I am feeling so inspired...

http://www.thebdayproject.com/the-original-38-random-acts-of-birthday-kindess-post.html

Ok peeps...I am feeling inspired.  AND...so proud of my young friend.  I did not ask permission &  need to write this NOW so I cannot introduce you to my friend but her birthday was this past weekend.  She found this Birthday Project & she ran with it...She touched more people lives on her day than some of us do in a lifetime.  I bet it was the very best & most memorable birthday she EVER spent!! 

I am inspired to do this too.  I was thinking that I should do one thing every day because I am not so sure I can wait for my February birthday. Lol!! 
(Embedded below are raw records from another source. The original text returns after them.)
PBE run on HfSiO4 in #216 finished: density = 3.193 g/cm³, mean distance to the nearest neighbour = 1.684 Å, lattice constant a = 8.256 Å, mean distance from the Hf site to its 4 nearest neighbours = 1.942 Å; vs expt.: HfSiO4 (tetragonal, I41/amd): density = 7 g/cm³ (298 K)
PBE run on WZrFe2O8 in #38 (remark: not the ground state) finished: magnetic moment = 0.83 μB per atom
EAM (force field) run on TiCu in R-3m (remark: doubtful: it relaxed to a cell whose proportions differ from the given one's by over 8%) finished: shear modulus (Hill average) = 29.02 GPa, Young's modulus (Hill average) = 78.64 GPa, energy relative to the P-6m2 structure = 7.71 meV/atom; vs expt.: TiCu (amorphous): Young's modulus = 98.1 GPa
LDA run on ordered InSe0.5S0.5, 2D sheet finished: electron effective mass = 0.20 electron masses
r2SCAN+rVV10 run on 2H-WSe2, -3% (0001) biaxial strain finished: energy relative to the unstrained cell = 30.02 meV/atom, mean in-plane stress, positive in tension = -8.097 GPa
HSE06@PBE run on α-Sn2P2O7 finished: calculated smallest direct gap = 4.339 eV
PBE run on GaIn2ScO6 in #146 finished: lattice constant a = 5.381 Å, lattice constant c = 14.40 Å, density = 6.072 g/cm³, mean distance to the nearest neighbour = 2.050 Å, shortest distance from Ga to its first shell of neighbours = 1.986 Å, longest distance from Ga to its first shell of neighbours = 2.123 Å
optB88-vdW run on ordered BaZr0.5Ti0.5O3 in #123, +2% [001] uniaxial strain, lateral dimensions fixed finished: calculated smallest direct gap = 2.242 eV
PBE run on GaNi2Sb in #31, +1.2% (001) biaxial strain finished: calculated band gap = 0.00 eV
SevenNet-l3i5 (machine-learned potential) run on HfTi3Si8 in C222 finished: formation energy = -0.57 eV per atom
LDA run on RbInCuN2 in P-4m2 finished: magnetic moment = 0.18 μB per atom
rev-vdW-DF2 run on 1T-HfSe2 finished: shear modulus (Hill average) = 25.79 GPa, Young's modulus (Hill average) = 62.86 GPa, elastic constant C11 = 126.4 GPa, elastic constant C12 = 25.93 GPa, elastic constant C13 = 10.48 GPa
r2SCAN run on V2Ta4SrO16 in #38 finished: largest spin moment on one atom = 0.000 μB
PBEsol run on CuAgCo2 in #160, +2% (0001) biaxial strain finished: magnetic moment = 0.82 μB per atom
PBEsol run on ordered BaHf0.5Zr0.5O3 in #123 finished: lattice constant a = 4.164 Å, lattice constant c = 8.330 Å, density = 7.363 g/cm³, mean distance to the nearest neighbour = 2.249 Å
r2SCAN run on VPt2Si3 in Pmc21, +1% biaxial strain in the (001) plane finished: density of states within about 0.4 eV of the Fermi level = 0.316 states/eV per atom, energy relative to the unstrained cell = 3.311 meV/atom, mean in-plane stress, positive in tension = 3.609 GPa
HSE06 run on TiAl2BaO6 in #123 finished: calculated smallest direct gap = 1.767 eV
PBEsol run on ordered In0.2Ga0.8N in #160, +3% biaxial (0001) strain at constant perpendicular cell length finished: hole mass (harmonic mean over directions) = 0.277 m_e, energy relative to the unstrained cell = 25.82 meV/atom, mean in-plane stress, positive in tension = 10.40 GPa
PBE+D2 run on TiMnCl6, 2D sheet, -2.4% in-plane biaxial strain finished: electron affinity = 5.51 eV
MEAM (force field) run on NiPd in #187, -1.5% (10-10) biaxial strain finished: energy relative to the unstrained cell = 5.544 meV/atom, mean in-plane stress, positive in tension = -4.569 GPa
PBEsol run on SnNF in F-43m (remark: doubtful) finished: volume = 11.9 Å³ per atom
MACE-MPA-0 (machine-learned potential) run on Ta2LuLaO8 in #5, -3.6% biaxial (100) strain at constant perpendicular cell length finished: energy relative to the unstrained cell = 38.85 meV/atom, mean in-plane stress, positive in tension = -14.68 GPa
PBEsol run on CaSc2Sn2 in P4mm, at 4 GPa finished: calculated band gap = 0.00 eV
PBEsol run on ordered ZnGa0.5Al1.5O4 in #166 finished: electron effective mass = 0.31 electron masses
PBE run on ordered Si0.5Ge0.25Sn0.25 in #156, uniaxial strain ε = -1.5% along [11-20] finished: density of states within about 0.2 eV of the Fermi level = 0.060 states/eV per atom
PBE run on rock-salt TiN in Fm-3m, -1% uniaxial strain along [001] finished: density = 5.397 g/cm³, mean distance to the nearest neighbour = 2.103 Å, shortest distance from N to its first shell of neighbours = 2.103 Å, longest distance from N to its first shell of neighbours = 2.128 Å, mean transverse strain = 0.190 %; vs expt.: unstrained TiN (cubic, Fm-3m): density = 5.44 g/cm³ (theoretical density)
PBEsol run on ordered NaMnAs0.5Sb0.5 in #99, uniaxial strain ε = +1.2% along [110] finished: lattice constant a = 4.184 Å, lattice constant c = 7.217 Å, density = 4.635 g/cm³, mean distance to the nearest neighbour = 2.735 Å, shortest distance from Na to its first shell of neighbours = 3.102 Å, longest distance from Na to its first shell of neighbours = 3.661 Å
PBEsol run on ScInN2 in C2/m, +1.6% biaxial strain in the (001) plane finished: volume = 12.2 Å³ per atom
AM05 run on Cd2Al in #139, in the unit cell of AlAu2 finished: density of states within about 0.2 eV of the Fermi level = 0.364 states/eV per atom
PBE run on BaSrHf2O6 in Pmm2, +3.6% uniaxial strain along [001], other dimensions held (remark: doubtful) finished: energy relative to the unstrained cell = 13.74 meV/atom
PBE run on ScN in #186, in the unit cell of GaN finished: mean distance to the nearest neighbour = 1.963 Å, mean distance from the Sc site to its 4 nearest neighbours = 1.971 Å
PBE run on TaAlSr4O8 in #12 finished: volume = 14.0 Å³ per atom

Take the time to check this out.  You wont be sorry.  Be blessed & have an amazing day!!

Thursday, April 19, 2012

Been thinking alot about this...

I have thought alot about this lately.  It may be that the grumpy sales clerk got yelled at all night by her useless boyfriend who was drinking.  Maybe that rude little boy who threw something at your dog failed an important test or the next person missed an important deadline, someone close to them passed away, they lost their life savings. There are so many reasons for anger.  Of course it is never okay to take your problems out on someone but human nature allows us to sometimes slip up & forget that the person standing in front of us is not to blame.  So I think it is a really great idea to live by.  Your kind smile or word could turn their day around or make them feel less unlovable.  Kindness really does matter.
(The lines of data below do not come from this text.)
First-principles data

Q: What does r²SCAN+U give for monoclinic Cu6 Mn9 O20 (C2/m)?
A: The net spin moment is 0.8 μ_B/atom.

Q: What does Boltzmann equation in r²SCAN give for spinel cadmium aluminum sulfide (Fd3̄m)?
A: The fractional contribution of intermode tunnelling to κph at room temperature from the phonon Boltzmann equation in r2SCAN is 7.00 %, the ratio of largest to smallest principal lattice thermal conductivity at room temperature from the phonon Boltzmann equation at the r²SCAN level is 1.00, the lowest directional κL at room temperature (r2SCAN, phonon BTE) is 7.29 W/(m K), the ⟨Γ/ω⟩ (phonon BTE, r2SCAN, 300 K) is 1.80 %, the average lattice thermal conductivity at room temperature from the Boltzmann transport equation with r2SCAN is 7.29 W/(m K) and the direction-averaged κL (r2SCAN, 300 K, 20 nm grains) is 2.75 W/(m K).

Task: estimate the r²SCANh result for rhombohedral Mg3 Mo1 O6 (R3).
Answer: calculated E_gap 3.7 eV

Q: What does r²SCAN+rVV10 give for rhombohedral Cd1 Cl1 F1 (R3̄m)?
A: The energy of the next band above the CBM at the same k-point, relative to the CBM is 2.35 eV, the minimum splitting between the top two valence bands near the VBM is 0.00 eV, the smallest principal effective mass of holes is 2.21 m_0, the largest principal effective mass of holes is 18.62 m_0, the energy separation between the VBM and the opposite-spin valence band edge is 0.00 eV and the splitting between the top two valence bands at the VBM is 0.00 eV.

Task: estimate the r²SCAN, for the best-conducting or the mean polarisation result for tetragonal Co4 Ga3 V1 (I4/mmm) (remark: above a zero of ε1 at 0.82 eV that is too damped to count).
Answer: energy ħω_pl of the lowest plasma resonance (highest-conductivity or mean polarisation) 17.77 eV

Task: estimate the r²SCAN+rVV10 result for monoclinic Hg1 Mg2 Te3 (Cc).
Answer: Debye average elastic wave velocity (vm) 1.77 km s⁻¹, maximum sound velocity over all directions 3.55 km s⁻¹, slowest speed of sound in any crystal direction 1.21 km s⁻¹, polycrystalline acoustic impedance 17.2 MRayl and amorphous limit of the lattice thermal conductivity at room temperature from the Cahill model 0.34 W/(m K)

Q: What does r²SCAN give for the (101) surface of Rb3PtO4 (I4/mmm)?
A: The specific surface energy is 0.4 J/m^2.

Task: estimate the r²SCAN result for cubic Al2 N1 Sc6 (Fm3̄m) (remark: the magnetic order is undecided).
Answer: net spin moment 0.1 μ_B/atom

Task: estimate the strained cells' levels (r²SCAN, without spin-orbit coupling) result for monoclinic Ru2 S3 Se1 (P2₁).
Answer: electron deformation potential 0.6 eV

Task: estimate the r²SCAN+U result for monoclinic Ba2 Gd1 Mo1 O6 (C2/m).
Answer: density ρ 6.83 g/cm3 and energy above the convex hull of competing phases -18 meV per atom

Q: What does AMSET without the carriers' screening of phonons (r²SCAN's bands fitted to HSE06's, with spin-orbit coupling) give for hexagonal Ga4 Se3 Te1 (P6₃mc)?
A: The Fröhlich scattering fraction for electrons in the impurity-free crystal at room temperature is 94 %, the n-type power factor anisotropy at room temperature (AMSET, best-axis peak over worst-axis value at the same doping) is 1.9, the (S²σ)_max along the best-performing axis (n-type, T = 300 K, AMSET) is 8.4 μW/(cm K²), the electrical conductivity at an electron concentration of 10¹⁹ cm⁻³ and 300 K (AMSET) is 381 S/cm and the μn from AMSET at room temperature and 10¹⁹ electrons/cm³ is 238 cm²/Vs.

Q: What does PBEsol give for cubic Fe2 Ir1 Si1 (F4̄3m)?
A: The average transport spin polarization P (phonon scattering only) is 45 %, the largest phonon-limited transport spin polarisation along any direction is 45 %, the magnitude of the mean spin polarization P of the phonon-limited conductivity is 45 % and the smallest principal value of the phonon-limited resistivity tensor at room temperature is 14.35 μΩ·cm.

Q: What does Boltzmann equation in r²SCAN give for rocksalt strontium monoxide?
A: The fractional contribution of intermode tunnelling to κph at room temperature from the phonon Boltzmann equation in r2SCAN is 0.83 %, the ratio of largest to smallest principal lattice thermal conductivity at room temperature from the phonon Boltzmann equation at the r²SCAN level is 1.00, the lowest directional κL at room temperature (r2SCAN, phonon BTE) is 13.44 W/(m K), the ⟨Γ/ω⟩ (phonon BTE, r2SCAN, 300 K) is 2.86 %, the average lattice thermal conductivity at room temperature from the Boltzmann transport equation with r2SCAN is 13.44 W/(m K) and the direction-averaged κL (r2SCAN, 300 K, 20 nm grains) is 4.18 W/(m K).
Measurements on it find a thermal conductivity of 11 W/(m K) (rocksalt, 270 K).

Q: What does strained cells' levels (r²SCAN, without spin-orbit coupling) give for AgAlTe2 (I-42d) (temperature: 600, bands: hse06, carriers: electrons, doping: 19)?
A: The electron deformation potential is 6.3 eV.

Q: What does r²SCAN+rVV10 give for orthorhombic O3 Sn2 Sr1 (Pcca)?
A: The density ρ is 4.59 g/cm3, the energy above the convex hull of competing phases is 133 meV per atom and the cohesive energy per atom is 4.87 eV/atom.

Task: estimate the r²SCAN+rVV10 result for thortveitite-type Sc2Ge2O7 (C2/m).
Answer: B0 156 GPa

The other thing is, when you know someone whether they be family or close friends or even just acquaintences lets not forget that they deserve respect & kindness too.  Sometimes when I am in the safety of my family & something is going wrong in my day, I tend to take it out on those closest to me.  Maybe because they are my safe place & I know there is forgiveness & love but it is NOT fair. 

So for today, I am going to speak softer, be more thoughtful & understanding to everyone I meet.  Its about treating everyone you meet with the very same respect you would appreciate.